A New Innovation for Diamond Cutting – Wax Candles
The second important development during this time in lapidary history came not from a gem, but the head of a sperm whale, where a waxy substance known as spermaceti is created to allow the whale to float and sink as it wishes. While this may be abhorrent by today’s standards, whaling had been a common practice since prehistoric times. In the era of the 17th century Europe, hunting whales was the source for the highly desired whale oil. The blubber of a sperm whale was especially different, composed heavily of a liquid wax.
Up until the Georgian era, tallow, a type of mutton fat, was commonly used for candles. Even the poorest of men could dip a reed with tallow and have a candle, but the result was such a stink (literally) that candle making had been banned in several cities prior. Suddenly, the use of spermaceti to make wax candles, which did not smell when burning and gave off a cleaner light, flooded the market with affordable wax candles that could make any household shine in the dark.
Diamonds Aren’t Just for Royalty and Nobles
So, how did these two discoveries effect the world of high jewelry, fashion, and beauty? Quite suddenly, the diamond market was being flooded by reasonably affordable diamonds polished into flat-bottomed domes, and now there were brighter candles to allow them to sparkle better.

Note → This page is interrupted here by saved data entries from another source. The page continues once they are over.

Relaxed structures from a DFT study of these cases:
- N on O's site with added H near the interface of amorphous Al2O3 on amorphous InGaZnO4
- N on O's site near the interface of amorphous Al2O3 on amorphous InGaZnO4

They can include metastable forms and reference structures, such as a clean host or a free molecule. Learned potentials proposed many of the starting structures, and made any amorphous part.

A periodic cell (Al52Ga20HIn20NO157Zn20), relaxed in r2SCAN:
271
Lattice="11 0 0 0 11 0 0 0 25.6374" pbc="T T T"
Ga 8.346 3.692 0.089
O 9.739 4.904 0.187
O 7.625 9.485 0.25
O 0.343 10.032 0.275
In 2.565 3.962 0.416
O 5.759 7.168 0.639
Zn 6.959 0.234 0.682
Zn 3.551 0.591 0.655
O 5.844 3.219 1.142
Ga 5.726 5.274 1.071
In 3.636 7.507 1.058
In 9.462 9.094 1.13
In 0.078 6.221 1.162
O 1.505 7.827 1.151
O 3.885 5.375 1.366
Zn 10.788 3.085 1.484
O 3.093 2.246 1.599
O 3.433 9.871 1.575
O 0.303 1.156 1.708
O 8.853 2.899 1.698
Zn 1.547 9.716 1.829
O 0.911 4.486 2.218
O 5.925 0.339 2.378
N 9.686 7.406 2.465
Ga 5.945 2.167 2.58
O 8.843 10.637 2.582
O 6.496 5.561 2.864
Ga 10.445 0.369 3.097
Zn 8.333 6.245 3.141
O 4.384 7.766 3.092
Ga 2.936 2.051 3.383
In 4.393 9.97 3.437
O 0.465 9.779 3.487
Zn 8.917 2.84 3.581
O 1.191 6.762 3.725
O 7.195 2.137 3.947
O 4.677 2.721 3.865
Ga 1.495 4.9 3.902
Ga 10.787 7.968 3.894
Zn 5.052 4.724 3.955
O 2.974 0.388 4.116
Zn 2.946 7.212 4.282
In 7.511 10.966 4.273
O 1.815 3.033 4.413
O 9.246 4.635 4.358
In 5.982 7.421 4.419
O 10.152 1.53 4.513
O 6.091 9.477 4.52
O 3.284 5.254 4.601
H 10.151 4.826 4.697
Zn 1.671 10.207 4.995
O 7.869 6.94 5.098
O 3.062 8.896 5.171
Ga 5.753 2.41 5.511
Zn 0.212 2.781 5.648
O 6.153 4.248 5.584
O 0.673 4.847 5.706
O 10.672 8.081 5.714
O 8.846 10.153 5.708
O 6.672 0.937 6.063
In 8.095 5.056 6.098
O 5.069 6.839 6.221
In 2.804 3.979 6.283
O 4.15 2.284 6.561
Zn 0.293 6.491 6.658
In 8.751 8.275 6.696
O 0.93 10.726 6.735
In 9.852 0.506 6.874
In 3.882 8.31 6.998
Zn 2.766 0.882 7.089
O 9.709 2.616 7.099
O 1.497 2.533 7.175
O 9.4 6.243 7.386
O 4.192 10.392 7.387
Zn 5.549 5.408 7.488
O 1.777 7.593 7.583
O 7.021 8.795 7.835
Ga 0.854 9.211 7.833
In 6.38 10.823 7.763
O 7.34 4.443 7.932
O 3.9 4.476 7.995
O 8.401 0.394 8.439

Foaming at the mouth for the chance to look wealthy, this sudden supply shock of diamonds finally opened availability to those beyond royalty and absurd wealth. Everyone, even those unaccustomed to wealth and luxury, now had a chance to look the part of the French nobleman. These large, wide facets glimmered like stars in the low light conditions of spermaceti candles.

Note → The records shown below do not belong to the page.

84
Lattice="0 0 -9.5098 5.8247 -10.0887 0 -5.8247 -10.0887 0" pbc="T T T"
Ba -1.942 -10.083 -9.498
Ge 0.021 -13.46 -8.992
O 1.341 -5.97 -8.999
O -1.314 -5.934 -8.976
O -0.029 -8.261 -8.938
O -0.209 -18.514 -8.311
O -4.387 -10.643 -8.311
O 4.556 -11.195 -8.136
O 2.668 -9.079 -8.054
O -3.273 -7.92 -8.067
O 0.588 -3.255 -8.136
O -0.081 -15.02 -7.945
O 1.419 -12.774 -7.923
O -1.211 -12.574 -7.872
Ge 1.006 -8.612 -7.565
Ge -2.085 -6.662 -7.581
Ge 1.107 -4.896 -7.637
O -2.989 -14.954 -7.205
O 0.127 -10.099 -7.11
Ge -4.749 -8.268 -7.106
O -2.977 -5.185 -7.117
Ge 0.944 -1.802 -7.143
Ge 3.662 -10.166 -7.02
Ge 1.117 -15.253 -6.681
Ge -2.135 -13.48 -6.671
Ge 0.934 -11.635 -6.662
O -0.091 -5.176 -6.383
O -3.338 -12.235 -6.253
O -1.252 -7.58 -6.333
O 1.425 -7.418 -6.338
O 0.645 -16.895 -6.152
O 2.563 -11.195 -6.046
O -4.417 -9.468 -5.871
O 4.555 -9.211 -5.839
O -0.164 -1.583 -5.795
O -1.382 -14.257 -5.285
O 1.306 -14.161 -5.327
O -0.124 -11.939 -5.296
Ge 0.043 -6.694 -5.278
Ba -1.959 -10.049 -4.793
Ba 3.908 -6.768 -4.756
Ge 0.007 -0.011 -4.755
Ba 3.858 -13.417 -4.718
Ge -0.049 -13.472 -4.235
O -0.036 -8.214 -4.19
O -1.248 -5.864 -4.217
O 1.389 -5.933 -4.229
O -0.125 -18.638 -3.671
O -4.371 -10.738 -3.716
O 4.586 -10.998 -3.639
O -3.237 -7.817 -3.466
O 2.663 -9.005 -3.361
O 0.614 -3.229 -3.261
O -0.112 -15.033 -3.179
O 1.365 -12.796 -3.18
O -1.297 -12.599 -3.13
Ge 1.004 -8.594 -2.834
Ge -2.041 -6.627 -2.85
Ge 1.092 -4.893 -2.842
Ge -4.677 -8.254 -2.49
Ge -4.739 -11.809 -2.37
O 0.157 -10.104 -2.4
Ge 3.711 -10.11 -2.405
O -2.968 -5.159 -2.404
O 2.795 -4.889 -2.307
Ge 1.13 -15.265 -1.949
Ge -2.141 -13.495 -1.876
Ge 0.988 -11.614 -1.933
O -1.296 -7.617 -1.591
O 1.399 -7.437 -1.572
O -0.155 -5.238 -1.641
O 0.703 -16.937 -1.457
O -3.302 -12.226 -1.377
O 2.672 -11.216 -1.447
O -4.231 -9.541 -1.373
O 4.487 -9.076 -1.199
O -0.239 -1.522 -1.201
O 1.344 -14.191 -0.578
O -1.325 -14.235 -0.514
O -0.03 -11.916 -0.538
Ge -0.002 -6.749 -0.523
Ba 3.878 -13.449 -0.014
Ag 5.785 -10.019 -0.001
Ba 3.873 -6.706 -0.002

Ag in place of one Ge atom (AgBa6Ge23O54, charge +2, atomic moments summing to 0.8 μB), loosely relaxed in r2SCAN:
84
Lattice="0 0 -9.5098 5.8247 -10.0887 0 -5.8247 -10.0887 0" pbc="T T T"
Ge 0.153 -13.402 -9.133
O -0.022 -8.245 -8.868
O 1.417 -6.029 -8.781
O -1.286 -5.897 -8.84
O -0.144 -18.717 -8.488
O -4.372 -10.726 -8.453
O 1.604 -12.62 -8.273
O 4.727 -11.162 -8.251
O -0.815 -12.139 -8.061
O 2.677 -9.084 -8.072
O -3.267 -7.94 -8.068
O 0.632 -3.383 -8.109
O -0.199 -14.708 -7.704
Ge 1.038 -8.56 -7.507
Ge -2.118 -6.681 -7.515
Ge 0.493 -1.745 -7.466
Ge 1.183 -4.967 -7.399
Ag -1.896 -13.57 -7.193
Ge -4.773 -8.396 -7.21
Ge 3.64 -10.236 -7.098
O 2.748 -15.324 -6.992
Ge 0.858 -11.661 -6.951
O 0.195 -10.002 -6.909
Ge 1.028 -15.381 -6.603
O 2.802 -5.019 -6.644
O 0.414 -17.019 -6.386
O -3.271 -12.31 -6.391
O 2.551 -11.349 -6.243
O -1.292 -7.566 -6.246
O 1.416 -7.4 -6.242
O -0.095 -5.157 -6.205
O -4.408 -9.533 -5.917
O 4.568 -9.319 -5.922
O -0.087 -1.675 -5.817
O -0.114 -12.291 -5.602
O -3.467 -12.71 -5.19
Ge 0.005 -6.714 -5.172
O 1.014 -14.652 -5.014
Ba -1.879 -10.049 -4.859
Ba 3.83 -6.848 -4.825
Ba -1.917 -3.403 -4.774
Ge 0.02 -0.079 -4.798
Ge 0.141 -13.328 -4.148
O -0.065 -8.255 -4.117
O -1.269 -5.883 -4.105
O 1.367 -6.108 -4.022
O -0.168 -18.706 -3.739
O 4.588 -11.053 -3.684
O -4.389 -10.667 -3.61
O -1.402 -12.651 -3.475
O 1.556 -12.508 -3.4
O -3.207 -7.953 -3.392
O 2.708 -8.94 -3.303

Drawbacks to Rose Cut Diamonds
There are mild drawbacks to the rose cut, and it would be biased of us not to mention them since we are trying to describe the full nature of the cut. A rose cut is often done on a shallow diamond with hardly any depth or perhaps even just a part of a stone that was cleaved off a larger diamond. As such, it lacks the sparkle and luster of a brilliant cut. Fewer facets than modern diamonds allow less light to enter the stone, and a flat base means that their light refraction is limited. Rose cuts have a calm, almost ethereal feel to them whereas modern diamonds are full of fire. Another side effect of the limited facets in a rose cut diamond is that imperfections will show up more easily when looking at the stone with the naked eye.

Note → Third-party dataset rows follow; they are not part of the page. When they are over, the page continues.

Al 2.131 4.772 3.878
Al 5.024 4.796 3.883
Al 7.923 4.803 3.868
Al -2.21 7.261 3.879
Al 3.554 7.276 3.879
Al -3.652 9.786 3.857
Al -0.766 9.785 3.856
Al 4.999 9.776 3.86
Al 7.87 3.037 6.115
Al -0.727 3.052 6.108
Al 2.137 3.133 6.236
Al 5.009 3.117 6.246
Al 0.661 5.623 6.245
Al 6.463 5.612 6.248
Al -3.649 8.121 6.24
Al -0.785 8.108 6.232
Al 2.121 8.103 6.229
Al 5.028 8.116 6.236
Sc -5.065 10.625 6.232
Al -2.203 10.639 6.227
Sc 0.662 10.594 6.234
Al 3.575 10.597 6.164
Sc 3.569 5.623 6.285
Sc -2.228 5.568 6.368
S -2.226 3.635 8.213
Al 7.862 1.295 8.492
Al -0.702 1.373 8.464
Al 2.154 1.529 8.639
Al 5.018 1.463 8.623
Sc 6.567 3.908 8.573
Sc 0.515 4.013 8.572
Al 3.57 3.968 8.642
Al 0.686 8.905 8.646
Al -5.078 8.982 8.635
Sc -2.218 9.001 8.585
Sc 3.621 8.965 8.579
Al -3.721 6.548 8.705
Al 2.117 6.457 8.652
Al 5.022 6.455 8.661
Al -0.784 6.551 8.675
Sc -2.213 2.425 10.522
Al 6.557 2.191 10.939
Al -6.486 10.011 10.942
Sc 3.677 2.314 11.042
Al 0.637 2.478 10.993
Al 4.975 4.812 10.965
Al -0.962 4.897 10.985
Al 2.128 4.851 10.956
Al 3.583 7.276 10.982
Al -2.338 7.358 10.992
Al -0.696 9.759 10.964
Al 2.267 9.787 11.002
Al -3.619 9.955 10.971
Al -3.785 4.795 11.056
Sc 0.625 7.251 11.085
Sc -5.168 7.47 11.093
Si -2.213 2.317 13.333
Si 0.883 3.042 13.448
Si 4.013 3.881 13.438
Si 1.819 6.146 13.447
Si 4.866 6.91 13.447
Si -3.465 7.661 13.438
Si -0.44 8.561 13.435
Si 2.647 9.267 13.447
Si -5.806 9.973 13.433
Si -2.726 10.739 13.424
Si 0.451 11.603 13.443
Si -4.397 4.631 13.465
Si -1.269 5.379 13.454
C 4.416 2.055 14.002
C 0.038 6.718 14.009
C -5.301 8.171 13.995
C 7.567 2.838 14.088
C -0.863 3.588 14.087
C 2.232 4.355 14.061
C 5.35 5.136 14.069
C -3.046 5.897 14.09
C 3.116 7.448 14.071
C -2.212 8.988 14.068
C 0.883 9.806 14.081
C -7.56 10.514 14.072
C -4.47 11.253 14.074
Si 0.029 6.696 15.942
Si -5.31 8.185 15.935
Si -1.347 12.062 15.937
Si -3.986 2.817 15.959
Si -0.879 3.589 15.958
Si 2.228 4.365 15.961
Si 5.344 5.122 15.964
Si -3.076 5.89 15.97
Si 3.132 7.444 15.966
Si -2.21 8.982 15.96
Si 0.901 9.776 15.966
Si -7.544 10.523 15.95
Si -4.455 11.277 15.96
C -3.993 9.481 16.545
C -0.884 10.273 16.549
C 2.664 2.565 16.553
C 5.777 3.322 16.557
C -2.655 4.095 16.576
C 0.456 4.892 16.556
C 3.568 5.642 16.571
C -4.873 6.398 16.556
C -1.752 7.188 16.551
C 1.358 7.967 16.559
C -7.083 8.716 16.553
C 2.243 11.035 16.574
C -6.217 11.806 16.572
Si -1.766 7.181 18.446
Si -3.987 9.491 18.443
Si -0.875 10.257 18.445
Si 2.681 2.56 18.455
Si 5.786 3.312 18.456
Si -2.657 4.09 18.462
Si 0.446 4.884 18.455
Si 3.569 5.639 18.469
Si -4.879 6.409 18.457
Si 1.349 7.949 18.458
Si -7.081 8.723 18.454
Si 2.247 11.03 18.46
Si -6.216 11.805 18.459
C -3.553 7.69 19.034
C -0.424 8.455 19.035
C -2.651 10.781 19.034
C 0.891 3.091 19.062
C 4.017 3.844 19.079
C -4.444 4.592 19.063
C -1.339 5.375 19.053
C 1.793 6.148 19.079
C -6.659 6.923 19.078
C 2.705 9.232 19.063
C -5.761 10.022 19.052
C 0.474 11.528 19.052
C -7.988 12.311 19.09

A periodic cell (Al71C52SSc24Si52), relaxed in r2SCAN with the first 42 atoms held:
200
Lattice="11.5584 0 0 -5.7792 10.0099 0 -5.7792 3.3366 24.418" pbc="T T T"
Si -1.353 5.386 20.948
Si -3.546 7.731 20.938
Si -0.467 8.432 20.938
Si -5.741 10.021 20.948
Si -2.613 10.748 20.938
Si 0.468 11.504 20.948
Si 0.934 3.042 20.951
Si 4.047 3.822 20.981
Si -4.425 4.646 20.951
Si 1.764 6.127 20.981
Si -6.657 6.952 20.981
Si 2.645 9.213 20.951
Si -7.988 12.307 20.989
C -3.136 5.917 21.523
C -0.034 6.62 21.521
C -5.331 8.262 21.521
C -2.209 8.97 21.458
C 0.899 9.693 21.523
C -4.389 11.3 21.523
C -1.26 12.028 21.521
C -0.912 3.6 21.637
C 2.263 4.311 21.634
C -6.189 5.163 21.634
C 3.079 7.427 21.634
C -7.508 10.533 21.637
C -9.764 12.778 21.637
Sc -5.177 3.928 23.545
Al -2.055 3.921 23.535
Sc 0.688 4.052 23.545
Al -0.542 6.639 23.52
Al -5.061 8.692 23.52
Sc -7.916 8.92 23.545
Al -6.658 11.362 23.535
Al -9.471 11.628 23.535
Al -1.023 11.58 23.52
Al 3.391 4.073 23.639
Al -6.547 6.259 23.639
Al -3.393 6.317 23.55
Al 2.309 6.569 23.639
Al 0.681 9.271 23.55
Al -3.914 11.323 23.55
Sc -2.209 8.97 23.655
Al -0.744 6.421 1.444
Al -3.609 6.49 1.447
Al -5.123 8.966 1.444
Al -0.732 1.4 1.524
Al 2.154 1.398 1.463
Al 7.864 1.449 1.526
Al 5.05 1.465 1.459
Sc 0.737 3.865 1.465
Al 3.631 3.943 1.52
Al -2.168 3.984 1.522
Sc 6.518 4.024 1.466
Al 2.105 6.407 1.516
Al 4.995 6.494 1.509
Sc -2.2 8.956 1.494
Al 0.636 8.965 1.46
Sc 3.484 8.957 1.461
Sc 3.596 2.249 3.838
Sc 9.376 2.256 3.825
Al 7.93 4.772 3.843
Al -2.179 7.255 3.824
Sc 0.681 7.268 3.825
Al 3.559 7.258 3.84
Sc 6.482 7.28 3.795
Al 0.711 2.236 3.864
Al 6.483 2.269 3.867
Al -0.729 4.754 3.854
Al 2.151 4.753 3.862
Al 5.038 4.774 3.861
Al -3.652 9.781 3.859
Al -0.747 9.772 3.865
Al 2.136 9.77 3.86
Al 5.034 9.774 3.858
Al -3.612 8.026 6.119
Al 5.019 8.026 6.12
Al -0.715 3.107 6.188
Al 2.151 3.104 6.227
Al 5.04 3.078 6.23
Al 7.935 3.075 6.186
Sc -2.186 5.604 6.218
Al 0.704 5.62 6.225
Al 6.477 5.574 6.184
Al -0.741 8.098 6.235
Al 2.161 8.094 6.239
Al -2.188 10.6 6.242
Al 3.631 10.586 6.21
Sc 3.587 5.587 6.251
Sc -5.041 10.554 6.332
Sc 0.706 10.576 6.251
S -5.051 8.572 8.256
Al 7.961 1.368 8.541
Al -2.186 3.915 8.504
Al 5.056 1.381 8.639
Al -0.676 1.532 8.562
Al 3.604 3.907 8.627
Sc 6.487 3.865 8.562
Sc 0.695 4.021 8.584
Al -3.622 6.314 8.562
Al 5.024 6.309 8.565
Al -0.754 6.478 8.602
Al 2.16 6.479 8.617
Sc -2.333 8.942 8.568
Al 0.733 8.905 8.642
Sc 3.83 8.953 8.585
Al 2.187 1.543 8.697
Sc -2.148 2.279 10.745
Sc -5.071 7.424 10.779
Al 6.59 2.121 10.939
Al -0.913 4.829 10.939
Al -2.303 7.289 10.944
Al -0.678 9.682 10.937
Al 0.747 2.484 11.028
Al -3.738 4.707 11.006
Al 5.054 4.781 10.974
Al 2.221 4.854 10.992
Sc 0.68 7.212 11.021
Al 3.692 7.265 10.951
Al 2.307 9.717 10.973
Al -3.581 9.934 11.02
Al -6.339 9.975 10.996
Sc 3.744 2.289 11.08
Si -2.229 2.316 13.428
Si 4.001 3.9 13.436
Si -4.396 4.622 13.45
Si -1.288 5.375 13.445
Si 1.814 6.153 13.44
Si 4.887 6.95 13.413
Si -3.505 7.673 13.402
Si -0.443 8.556 13.424
Si -2.755 10.738 13.436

But holding an antique rose cut to the same standard of a modern brilliant cut is just in poor taste. You can use modern technology, lasers and computers, to create a “perfect” sparkling diamond but you can’t recapture the allure and romanticism of the Georgian era like an antique rose cut can. You can’t stare at a modern cut diamond ring and imagine the stories it could tell or the people it would have known. How it must have felt to be the woman who was the first person to receive this ring or pendant or brooch. Was it her first diamond? Was she the first in her family to own a diamond? You’re essentially walking around with a constant inspiration to create your own Bridgerton fan fiction!